According to the review in the UK’s The Independent,
Rafid Ahmed Alwan al-Janabi was an Iraqi chemical engineer who fled
Iraq for Germany in 1999. He had been lobbying the world’s governments
ever since to intervene and remove Saddam Hussein from power. As time
went on, his stories about Iraqi government abuses became more and more
horrifying, and at the same time, less and less true. The tall tails
culminated in stories of entire divisions of mobile labs producing
weapons of mass destruction, all developed and overseen by al-Janabi
himself until his defection.
From that one specific made-up claim, Colin Powell and his
staff created an elaborate web of WMD programs throughout Iraq, all of
which the former General claimed were proven and the US had evidence
that it could not reveal without jeopardizing the lives of its secret
agents abroad. In reality, every bit of it was a lie.
US official verifies al-Janabi’s claims
Also featured in the special BBC segment and described by The Independent,
former Secretary of State Colin Powell’s Chief of Staff – Colonel
Lawrence Wilkerson – confirmed that he and Powell’s staff “sexed-up”
al-Janabi’s original story. Taking crude drawings from al-Janabi of
mobile laboratory trucks, the US State Department devised elaborate
images of these non-existent mobile weapons labs. “I brought the White
House team in to do the graphics," Wilkerson admits, "Intelligence was
being worked to fit around the policy."
Col. Wilkerson also tells the publication that he thinks the former
General has to be enraged at the way he was used by the Bush
administration. Wilkerson explains, "I don't see any way on this earth
that Secretary Powell doesn't feel almost a rage about Curveball and the
way he was used in regards to that intelligence." Curveball was the CIA
codename for Rafid Ahmed Alwan al-Janabi.

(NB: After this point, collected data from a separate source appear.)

Ti -1.73 8.941 10.268
Ti 3.435 5.962 10.459
Ti 0.859 7.45 10.46
O 0.011 0.014 11.208
O 5.148 0.031 11.246
O 2.584 1.475 11.218
O 7.767 1.51 11.208
O -0.015 2.962 11.228
O 5.179 2.984 11.223
O 7.746 4.469 11.218
O 5.214 5.967 11.246
O -2.593 7.471 11.223
O 2.656 7.588 11.177
O 2.605 4.35 11.274
O -0.123 5.925 11.274
Pt 2.798 5.422 13.035
Pt 0.709 6.628 13.035
Pt 2.289 6.951 14.869

A slab (N36O24Pt3Ti48), relaxed in r2SCAN+rVV10 with the first 48 atoms held:
111
Lattice="10.3475 0 0 -5.1737 8.9612 0 0 0 27.7" pbc="T T F"
O 1.725 0 2
O 6.898 0 2
O -0.862 1.494 2
O 4.311 1.494 2
O 1.725 2.987 2
O 6.898 2.987 2
O -0.862 4.481 2
O 4.311 4.481 2
O -3.449 5.974 2
O 1.725 5.974 2
O -0.862 7.468 2
O 4.311 7.468 2
Ti 3.449 0 2.95
Ti 8.623 0 2.95
Ti 0.862 1.494 2.95
Ti 6.036 1.494 2.95
Ti -1.725 2.987 2.95
Ti 3.449 2.987 2.95
Ti 0.862 4.481 2.95
Ti 6.036 4.481 2.95
Ti -1.725 5.974 2.95
Ti 3.449 5.974 2.95
Ti -4.312 7.468 2.95
Ti 0.862 7.468 2.95
N 0 0 4.17
N 5.174 0 4.17
N 2.587 1.494 4.17
N 7.761 1.494 4.17
N 0 2.987 4.17
N 5.174 2.987 4.17
N -2.587 4.481 4.17
N 2.587 4.481 4.17
N 0 5.974 4.17
N 5.174 5.974 4.17
N -2.587 7.468 4.17
N 2.587 7.468 4.17
Ti 1.725 0 5.389
Ti 6.898 0 5.389
Ti -0.862 1.494 5.389
Ti 4.311 1.494 5.389
Ti 1.725 2.987 5.389
Ti 6.898 2.987 5.389
Ti -0.862 4.481 5.389
Ti 4.311 4.481 5.389
Ti -3.449 5.974 5.389
Ti 1.725 5.974 5.389
Ti -0.862 7.468 5.389
Ti 4.311 7.468 5.389
N 3.452 0.004 6.603
N 8.618 0.016 6.603
N 0.851 1.506 6.604
N 6.046 1.501 6.608
N -1.726 2.99 6.617
N 3.428 2.988 6.596
N 0.851 4.475 6.609
N 6.049 4.475 6.619
N -1.726 5.96 6.619
N 3.444 5.974 6.604
N -4.299 7.447 6.597
N 0.872 7.486 6.596
Ti -5.156 8.93 7.739
Ti 5.182 0.022 7.805
Ti 2.562 1.495 7.796
Ti 5.128 2.981 7.766
Ti 2.564 4.485 7.805
Ti 0.028 6.01 7.767
Ti 5.17 5.962 7.794
Ti -2.575 7.465 7.795
Ti 2.599 7.492 7.795
Ti 7.769 1.53 7.89
Ti -0.036 2.998 7.892
Ti 7.775 4.453 7.887
N -0.82 1.42 8.983
N 6.787 2.974 9.004
N -0.794 4.57 9.006
N 1.733 5.981 9.05
N 4.324 7.455 9.03
N -3.445 8.944 9.03
N 6.912 0.022 9.05
N 4.301 1.49 9.051
N 1.698 2.989 9.053
N 4.301 4.478 9.051
N -3.448 5.971 9.054
N -0.856 7.476 9.05
Ti 8.668 0.055 10.242
Ti 0.795 1.476 10.238
Ti 0.919 7.534 10.247
Ti 6.148 1.528 10.299
Ti 3.365 2.97 10.251
Ti 0.767 4.392 10.316
Ti 6.034 4.406 10.307
Ti -1.66 5.936 10.306
Ti 6.05 7.439 10.281
Ti 3.475 0.013 10.362
Ti 3.42 5.958 10.359
O 7.815 4.383 10.95
O 5.164 0.013 11.217
O 2.576 1.46 11.201
O 2.578 4.495 11.218
O 5.147 5.977 11.197
O -2.577 7.491 11.198
O 2.621 7.462 11.2
O 5.189 8.931 11.211
O 7.847 1.448 11.282
O -0.006 2.88 11.283
O 5.039 2.943 11.294
O 0.109 6.072 11.289
Ti 8.533 3.132 12.15
Pt 6.213 3.376 12.914
Pt -0.846 5.264 12.903
Pt -2.201 3.828 14.463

Modern Spies – US senior official almost seduced by Russian spy
The BBC interview with al-Janabi is one part of a two-part special
broadcast titled, ‘Modern Spies’. Another part of the series airing
today and tomorrow details the high-profile arrest of the voluptuous,
red-headed Russian spy named Anna Chapman in 2010. Arrested along with
10 other accused Russian spies, the attractive red-head became the
symbol of the Russian spy cell.
The BBC interview reveals exactly why the spy ring was exposed and
shut down by US authorities when it was. The FBI’s head of
counter-intelligence, Frank Figliuzzi, explains that Anna Chapman was
maneuvering, “closer and closer to higher and higher ranking
leadership... She got close enough to disturb us." Figliuzzi goes on to
describe an unnamed member of President Barack Obama’s Cabinet who was
on the verge of becoming a victim of the “honey pot”. That’s what they
called Russina spy Anna Chapman and her seduction tactics.
In explaining the reason the FBI moved in on Chapman and her Russian
spy network when it did, Figliuzzi says, “We were becoming very
concerned. They were getting close enough to a sitting US cabinet member
that we thought we could no longer allow this to continue."
The special report ‘Modern Spies’ is the result of BBC veteran
reporter Peter Taylor, who worked for a year putting the documentary
together. It airs on BBC2 today and tomorrow.